Asked to wear different hats at different times, the shifts in perspective from marketer, media agency and creative agency make the simple conclusion obvious
Asked to wear different hats at different times, the shifts in perspective from marketer, media agency and creative agency make the simple conclusion obvious.
It is vitally important to get your facts right. Then, your marketing strategy right. Then, to keep your finger on the pulse of the consumer, consistently. The critical need is to understand the consumer, really understand, without paying lip service to that process.
What sense can it possibly make to limit consumer knowledge to the top 15 cities that don't even add up to 20 percent of your consumer base today? Then compound that paradox by ignoring the fact that growth in the future will come from outside those cities, as economic growth filters down to Indonesia's towns and villages? If that sounds ridiculous, remember that truth is often stranger than fiction.
That truth is that consumer knowledge for too many marketers is gathered only from the cities, refined in the cities, with marketing efforts too deeply influenced by those same cities.

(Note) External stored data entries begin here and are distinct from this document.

| Formula | Method | Remark | Schottky barrier Φn [eV] |
|---|---|---|---|
| Al2TiO5(011) [Cmcm] contacted by ZrB12(100) [Fm-3m] | ML-r2SCAN+rVV10 with HSE06 band edges | this method failed a lab check | 0.7 |
| La2O2S(0001) [P-3m1] contacted by Hf(0001) [P6_3/mmc], coincidence cell 2 | ML-r2SCAN+rVV10 with HSE06 band edges | this method failed a lab check | 0.6 |
| BaBr2(001) [Pnma] contacted by ZrN(100) [Fm-3m] | ML-r2SCAN+rVV10 with HSE06 band edges | this method failed a lab check | 0.7 |
| Pm-3m NdHg(110) on P-421m BaSe3(100), fit 3 | ML-r2SCAN+rVV10 with HSE06 band edges | this method failed a lab check; 4f levels left out | 0.7 |
| Pm-3m NiAl(110) on P213 OsSi(100) | ML-r2SCAN+rVV10 with HSE06 band edges | this method failed a lab check | 0.7 |
| Fm-3m Au(110) on P-31m SrSb2O6(10-11) | ML-r2SCAN+rVV10 with HSE06 band edges | this method failed a lab check | 1.5 |
| MgGeN2(120) [Pna2_1] contacted by MoC(11-20) [P-6m2] | ML-r2SCAN+rVV10 with HSE06 band edges | this method failed a lab check | 1.5 |
| Cu2SnS3(010) [Cc] contacted by NbIr3(100) [Pm-3m] | ML-r2SCAN+rVV10 with HSE06 band edges | this method failed a lab check | -0.1 |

Approximate values from a learned model for known or invented materials (not simulated directly).

With ML-DFT-r2SCAN, we obtain for the (111) surface plane of AcTe (Fm-3m) an electron work function of 3.64 eV. Calculations on the CuAu(101)/fluorite-structured BaF2(110) interface with ML-r2SCAN+rVV10 with HSE06 band edges yield an electron injection barrier of 4.20 eV.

β-Ga2O3/β-(AlxGa1−x)2O3 (x = 0.125) interface, pseudomorphic on β-Al0.25Ga1.75O3(001)
functional: an ML model of a dielectric-dependent hybrid+SOC
remark: this method failed a lab check
Ev(β-Ga2O3) - Ev(β-Al0.25Ga1.75O3): 0.0 eV

β-(InxGa1−x)2O3 (x = 0.25)/β-(AlxGa1−x)2O3 (x = 0.375) interface, pseudomorphic on β-Ga2O3(001)
functional: an ML model of a dielectric-dependent hybrid+SOC
remark: this method failed a lab check
Ev(β-In0.5Ga1.5O3) - Ev(β-Al0.75Ga1.25O3): 0.2 eV

Sr0.5Pb0.5Sn0.75Ti0.25O3/Sr0.5Ca0.5HfO3 on PbGeO3(001)
functional: an ML model of a dielectric-dependent hybrid+SOC
remark: this method failed a lab check
Ev(Sr0.5Pb0.5Sn0.75Ti0.25O3) - Ev(Sr0.5Ca0.5HfO3): 1.1 eV

LaLuxY1−xO3 (x = 0.75)/SrTiO3 interface, pseudomorphic on SrTiO3(001)
functional: an ML model of a dielectric-dependent hybrid+SOC
remark: this method failed a lab check
Ev(LaLu0.75Y0.25O3) - Ev(SrTiO3): 0.2 eV

β-Al0.25In0.25Ga1.5O3/β-AlGaO3 interface, pseudomorphic on β-AlGaO3(010)
functional: an ML model of a dielectric-dependent hybrid+SOC
remark: this method failed a lab check
Ev(β-Al0.25In0.25Ga1.5O3) - Ev(β-AlGaO3): 0.1 eV

AgNbO3/LaAl0.5In0.5O3 on KTaO3(001)
functional: an ML model of a dielectric-dependent hybrid+SOC
remark: this method failed a lab check
Ev(AgNbO3) - Ev(LaAl0.5In0.5O3): 0.9 eV

LaGaO3/SrxPb1−xTiO3 (x = 0.5) interface, pseudomorphic on KNbO3(001)
functional: an ML model of a dielectric-dependent hybrid+SOC
remark: this method failed a lab check
Ev(LaGaO3) - Ev(Sr0.5Pb0.5TiO3): -1.0 eV

β-Al0.25In0.5Ga1.25O3/β-Ga2O3 on β-Ga2O3(001)
functional: an ML model of a dielectric-dependent hybrid+SOC
remark: this method failed a lab check
Ev(β-Al0.25In0.5Ga1.25O3) - Ev(β-Ga2O3): 0.2 eV

β-(AlxGa1−x)2O3 (x = 0.625)/β-Al1.25In0.5Ga0.25O3 interface, pseudomorphic on β-AlGaO3(−201)
functional: an ML model of a dielectric-dependent hybrid+SOC
remark: this method failed a lab check
Ev(β-Al1.25Ga0.75O3) - Ev(β-Al1.25In0.5Ga0.25O3): -0.5 eV

β-Al0.5In0.25Ga1.25O3/β-(AlxGa1−x)2O3 (x = 0.75) interface, pseudomorphic on β-Al0.75In0.5Ga0.75O3(010)
functional: an ML model of a dielectric-dependent hybrid+SOC
remark: this method failed a lab check
Ev(β-Al0.5In0.25Ga1.25O3) - Ev(β-Al1.5Ga0.5O3): 0.2 eV

BiInO3/PbSnO3 interface, pseudomorphic on Ba0.5Sr0.5ZrO3(001)
functional: an ML model of a dielectric-dependent hybrid+SOC
remark: this method failed a lab check
Ev(BiInO3) - Ev(PbSnO3): 0.2 eV

LaScO3/K0.5Na0.5SbO3 on SrTiO3(001)
functional: an ML model of a dielectric-dependent hybrid+SOC
remark: this method failed a lab check
Ev(LaScO3) - Ev(K0.5Na0.5SbO3): 0.7 eV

formula	symmetry	functional	result
I-4 Cu2ZnSnS4(100)/C2/c CaGa4O7(110) interface	-	ML-r²SCAN+rVV10 with HSE06 band edges	conduction offset (film less substrate) -0.75 eV
Mg7Cr4Sb6O26	P-1	ML-r²SCAN+U	Curie Weiss temperature -27 K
At the ML-r²SCAN+rVV10 level, a Pt (110) [Fm$\bar{3}$m]/Zr$_{3}$Te (110) [I$\bar{4}$] stack shows an interfacial contact potential of 1.95 eV.
According to ML-r2SCAN, neutral v$_\text{Ni}$ in CaNiGe$_{2}$ (calcium nickel germanide) (space group Cmcm) has a vacancy-induced change in total magnetic moment of 0.002 μ_B.
According to ML-r2SCAN, Ti2Co2Si (space group P4/mbm) has a tensile modulus of 211 GPa.
At the ML-r2SCAN level, Mo16Ni31Ir (space group Fmm2) shows a DOS at the Fermi level of 0.75 per eV per atom.
At the ML-r²SCAN + SOC level, K$_{2}$Li$_{2}$GeO$_{4}$ (space group P$\bar{1}$) shows a bandgap (r2SCAN, SOC included) of 4.46 eV.
At the ML-r²SCAN+rVV10 level, Pd(111) on VB(111) (CrB structure) shows an interfacial separation of 1.73 Å.
According to ML-r2SCAN, Y$_{3}$Mg$_{9}$Pd$_{2}$ intermetallic (space group Immm) has an imaginary part of the interband dielectric function at 1.25 eV of 23.9.
According to ML-r2SCAN, Y$_{3}$Ti$_{2}$NiAgRh$_{4}$ (space group I$\bar{4}$) has a current spin polarization of 3 %.
At the ML-r²SCAN+rVV10 level, amorphous Te45B32Si23 oxide (remark: a learned potential made the glass) shows an average cation coordination number of 3.79.
According to ML-r²SCAN+rVV10, C$_{12}$H$_{12}$BrPS (space group P$\bar{1}$) has a m$_{dh}$* of 8.1 m0.
According to ML-r2SCAN, TlDy$_{6}$S$_{4}$ (thallium dysprosium sulfide) (space group C2/m) has a calculated density of 8.38 g/cm^3.
According to ML-r2SCAN, ScSn$_{4}$Ir$_{3}$Rh intermetallic (space group Amm2) has an imaginary part of the interband dielectric function at 5 eV of 11.3.
At the ML-r²SCAN with HSE06's shift level, non-crystalline ZrO$_{2}$–HfO$_{2}$–SiO$_{2}$ (45 mol% ZrO$_{2}$, 45 mol% HfO$_{2}$, 10 mol% SiO$_{2}$) (remark: a learned potential made the glass; this method failed a lab check) shows a n at 633 nm of 2.087.
According to ML-r2SCAN, Sc$_{2}$PdIn$_{2}$ intermetallic (space group I4$_{1}$/amd) has an imaginary part of the interband dielectric function at 1.5 eV of 25.7.
According to ML-r²SCAN+rVV10 shifted to the HSE06 gap, Rb2Ga2ZrSe6 (space group C2/m) has a direct absorption coefficient at 589 nm of 0.4 per μm.
According to ML-r2SCAN, Ti$_{4}$Ga$_{9}$Mo$_{3}$Pt$_{2}$ intermetallic (space group Imma) has an imaginary part of the interband dielectric function at 3 eV of 16.9.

Estimates, from a fitted model

# ML-estimated fundamental band gap [eV]; ML-estimated thermal conductivity [W/(m K)]; ML-estimated incompressibility [GPa]
Ta2PtO6, 2.47 7.1 240
C5H6O5S0.1N1.9 (P-1), 3.28 2.6 13
Cd₀.₄Hg₀.₆S, 1.52 1.3 54
PbBi0.22Sb1.78Te4, 0.23 0.9 39
Li₂SrGe₀.₇Si₀.₃S₄, 3.76 1.9 45
Sn₀.₈₁Si₁.₁₉O₄, 5.18 11 100
MnTeO₃, 3.51 1.7 58
Ba₂Ag₂HfSe₅, 1.48 0.50 48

A fitted model's guesses for real and hypothetical materials

LaAlxIn1−xO3 (x = 0.5)/NaNbO3 grown on AgTa0.75Nb0.25O3(001)
functional: an ML model of a dielectric-dependent hybrid+SOC
remark: this method failed a lab check
conduction band lineup (second layer measured from the first layer): -3.0 eV

Bi3 Ga4 O24 Sc2 Ta3 (Cmmm, orthorhombic), absolute temperature 300 K
functional: ML-r²SCAN
lattice thermal conductivity κ_l in the absence of isotopic disorder: 7 W/m-K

Often, 70 to 80 percent of the brand's consumers remain unknown and ignored. The evidence lies in the baseline data gathered from the cities, then tracking surveys and focus groups administered, only in these few cities.
Media and lifestyle data for these marketers and their agencies are also restricted to this very limited universe of consumers. The convenient excuse trotted out in defence of this inexplicable behavior is the erroneous assumption that the city-dweller spends more.
There is too much evidence to the contrary that would shatter this myth. The exceptions of course are the small number of affluents who buy new cars, credit cards, overseas holidays and other such high-end products.
For the vast majority of marketers involved in mass marketing products and services, that convenient excuse is simply unavailable. Whether it is sauces and seasonings, toothpaste or shampoo, mobile phones or motorcycles, the overwhelming number of today's consumers and tomorrow's prospects live outside of the top 20 cities. The average rural subscriber is already spending as much on his cellular connection as his urban counterpart, both city and town. As for future growth, the overwhelming number of prospective consumers hail from outside the top 20 cities.
This is true not just for new entrants wanting to enter the cellular world for the first time, or the millions planning to buy a new motorcycle, or open a bank account, but also the ever-growing number of housewives aspiring to use that more "premium" brand of cooking oil, that "luxury" brand of shampoo.
In contrast, here we are, with too many marketers not recognizing the difference between city, town and village. They are the same armchair marketers who make national decisions based on city-centric knowledge. That is akin to looking for gold in a coal mine, just because the hole in the ground already exists. Moving on from the basic to the more sophisticated, there are those missing layers of consumer knowledge from around this large country that could make the difference between firing a shotgun instead of a sniper's rifle to hit the target.
That "shotgun" is the expensive business of multi-billion rupiah campaigns aimed at the entire country, designed with knowledge gathered from a dozen cities. The irony is that less than a billion rupiah spent on consumer knowledge could easily prevent hundreds of billions being wasted on misguided marketing efforts. Shareholder funds, after all.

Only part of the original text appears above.